The central invitation in Living Realization is to recognize present awareness and, without moving to manipulate any appearance, see that the appearance is not separate from awareness.
Awareness is our real identity. Awareness is not an appearance. It is the unmoving, unchanging cognizing space through which all appearances come and go. Recognizing present awareness means to recognize this unmoving, unchanging aspect of the present moment.
An appearance is anything that moves or changes or comes and goes within awareness. All appearances are temporary. Appearances include thoughts, emotions, states, sensations, and experiences.
To “not move to manipulate an appearance” means to not make effort to analyze, neutralize, overcome, figure out, get rid of, understand, or do anything with anything that appears within awareness. Stated another way, it means to notice that awareness naturally allows each appearance to be exactly as it is. It is only the personal will that moves to manipulate appearances. In Living Realization, we call the personal will the “simulated self.”
To say that appearances are not separate from awareness or are inseparable from awareness is to say that they never appear outside awareness. Thoughts, emotions, states, sensations, and experience are movements of awareness, not things that exist independently of awareness.

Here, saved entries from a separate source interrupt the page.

Estimates, from a fitted model

# ML-estimated Poisson's ratio; ML-estimated Debye temperature θ_D [K]; ML-estimated average atomic volume [Å³]; ML-estimated highest phonon frequency [cm⁻¹]; ML-estimated formation enthalpy [eV atom⁻¹]
Fe2Ge2Te | 0.28 270 17.3 290 -0.16
rhombohedral mercury dihydride (HgH2) (R-3m) | 0.33 130 14.8 1700 0.26
Ti0.2S0.8Al1.97 | 0.25 450 17.5 410 -0.56
barium nitride (Ba3N2) | 0.34 160 28 440 -0.67
chlorine pentafluoride (ClF5) | 0.28 180 15.0 880 -0.71
Al2Pt3O9 (aluminum platinum oxide) | 0.31 490 10.2 780 -1.6
intermetallic La2Ni2Co | 0.38 190 19.6 220 -0.24
Si6P | 0.21 580 19.4 540 -0.10
Ta3Al2 | 0.24 360 16.7 470 -0.28
hexagonal Nb3RuC2 (niobium ruthenium carbide) (P6_3/mmc) | 0.27 510 12.8 630 -0.53
Al6Ag4Ge5S9 | 0.31 280 21 450 -0.68
HfTi4In4Pt | 0.28 290 19.0 270 -0.46
FHfZrN | 0.27 390 13.4 560 -2.3
cubic Co4Si4Sb8 (Im-3) | 0.26 330 20 360 -0.14
cubic Hf4ZrSn4N (hafnium zirconium tin nitride) (Fm-3m) | 0.28 270 19.7 430 -0.78
intermetallic AlNi2 | 0.32 440 11.6 360 -0.49
Ti0.96V0.04C0.91 (titanium vanadium carbide) | 0.18 920 10.6 620 -1.0
cobalt digermanide (CoGe2) | 0.29 400 14.4 270 -0.14
zinc hexafluoroantimonate (ZnSb2F12) | 0.23 270 13.6 720 -2.4
LaHo2NbSe7 (lanthanum holmium niobium selenide) | 0.27 240 24 260 -1.7
Li2Ti2C3N | 0.21 720 9.4 1100 -0.75
Y8CoF3 (yttrium cobalt fluoride) | 0.30 270 23 260 -1.5
MgAg2S2 | 0.35 230 19.1 310 -0.71
cubic praseodymium titanate (Pr2Ti2O7) (Fd-3m) | 0.28 520 12.4 760 -3.6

Output of a DFT surrogate (not first-principles results):

Task: estimate the ML-r2SCAN result for CuGeTeO6 in C2/c, monoclinic.
Answer: bulk modulus 119 GPa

compound; space group; functional; formation energy [eV/atom]
Ca2 Ga4 O18 Ti5; Cccm, #66; ML-r2SCAN; -2.91
Ca9 Cu4 La3 Ni8; Pmmm, #47; ML-MS2; -0.13
ScPt3Nb4; P4/mmm; ML-r2SCAN; -0.64
Co1 Nb2 Ta4 W2 Zn3; Pm, #6; ML-r2SCAN; -0.06
Fe1 Rh2 Te4; C2/m, #12; ML-r2SCAN+rVV10; -0.29
Al1 B2 Mg2 Pt5; Pmmm, #47; ML-r2SCAN; -0.70
Ba1 Br2 O6 Se2; P-3m1, #164; ML-r2SCAN; -1.15
Cr1 Hf2; Fmmm, #69; ML-r2SCAN; 0.09
Ca4In2Al; R-3m; ML-r2SCAN; -0.38
Pt3 Sc2 Y1; C2/m, #12; ML-r2SCAN; -1.27
I6 Li2 Zr1; Cm, #8; ML-r2SCAN+rVV10; -1.21
Pt5 Rh1; P4/mmm, #123; ML-r2SCAN; 0.00
C3 N1 Ti3 V1; R3m, #160; ML-r2SCAN; -1.15
Al1 Au3 Ti1; Pm-3m, #221; ML-r2SCAN; -0.33
Al11 Rh1 Zn1 Zr6; I41/amd, #141; ML-r2SCAN; -0.62
Al2 La1 O6 Y1; Pmn21, #31; ML-HSE06; -3.47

Predictions of a model fitted to DFT for real and hypothetical materials (not first-principles results)

compound	theory	remark	result
InP/In0.8125Al0.1875As heterojunction, coherently strained to (001)-oriented GaSb	ML-HSE06+SOC	this method failed a lab check	VBO (InP relative to In0.8125Al0.1875As) -0.20 eV
AlAs/In0.375Al0.625As0.9375Sb0.0625 heterojunction, coherently strained to (001)-oriented In0.75Al0.25P	ML-HSE06+SOC	this method failed a lab check	VBO (AlAs relative to In0.375Al0.625As0.9375Sb0.0625) -0.33 eV
In0.5Al0.125Ga0.375As/InP heterojunction, coherently strained to (001)-oriented In0.1875Ga0.8125As	ML-HSE06+SOC	this method failed a lab check	VBO (In0.5Al0.125Ga0.375As relative to InP) 0.39 eV
Zn0.6875Cd0.3125Se/Zn0.8125Cd0.1875Se heterojunction, coherently strained to (110)-oriented Hg0.0625Mg0.9375S	ML-HSE06+SOC	this method failed a lab check	VBO (Zn0.6875Cd0.3125Se relative to Zn0.8125Cd0.1875Se) 0.06 eV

Estimates, from a fitted model

For each compound: ML-estimated stiffness coefficient C44 [gigapascals]; ML-estimated highest phonon frequency [cm⁻¹]; ML-estimated formation enthalpy [eV/atom]; ML-estimated room-temperature thermal conductivity [W/(m K)]
hexagonal cesium nitride Cs$_3$N (P6$_3$/mcm): 1.36, 290, -0.09, 0.75
K8Pd3Br20: 7.8, 260, -1.20, 0.67
cubic BaTl$_3$ intermetallic (Pm$\bar{3}$m): 20.2, 100, -0.36, 14.2
CdBa3O4: 34.7, 360, -2.48, 1.33
CaV$_2$ClF$_{11}$: 12.2, 820, -2.88, 1.25
Fe$_{0.61}$CrGa$_{2.39}$ intermetallic: 72, 300, -0.16, 3.02
DyNi2S2C: 52, 790, -0.84, 8.1
MnNbTi intermetallic: 53, 330, -0.13, 17.4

# Surrogate-model predictions for known or invented materials (not simulated directly)

Mg2Ge3O8 (space group P4_332); ML-r2SCAN meta-GGA; static k value 8.3
LaCoIn2 (space group Amm2), neutral La vacancy, La-rich; ML-r2SCAN meta-GGA; formation enthalpy 2.58 eV
a-As0.34Te0.66; an ML model of a learned potential; mass density (ρ) 5.52 g cm⁻³
cubic BaF2(110)/tetragonal CuInS2(101) stack; ML-r2SCAN+rVV10 (remark: this method failed a lab check); W_sep 0.49 J m-2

The “simulated self” is the dream-like separate self sense. Because it is not your real identity, we call it a simulation. This simulated self appears within what you really are — present awareness. The simulated self is more than just the “I” thought alone. It is more than just thought and emotion. It is an entire physical and emotional contraction supporting a time-bound, thought-based story.
Living Realization uses the term, “the triangle of the simulated self,” to describe the three bundles of thought: past, present, and future. These three bundles of thought exist along a continuum of time and create the false sense that you are a thought-based, time-bound story, rather than the awareness that sees that story.
A “core story” is the central content of your story. It is highly personalized. Each person has a different core story. E.g., “victim,” “seeker,” “know-it-all.”
The mirror of relationship is a term explaining that no thing exists in and of itself. Things exist only in relation to other things. They exist in relationship. E.g., there is only a self if there is an other; there is only right if there is wrong. This is important because it reveals that our personal identities are dualistic stories that only have meaning in relation to other stories. Our real identity is the awareness that sees all these dualistic stories.
A shadow is a dualistic aspect of the separate self story that gets repressed and then projected outward as an “other.” The repression and projection happens because the particular aspect is either too ugly or too beautiful. By boxing and hugging shadows, we stay locked in the separate self sense and conflict with others.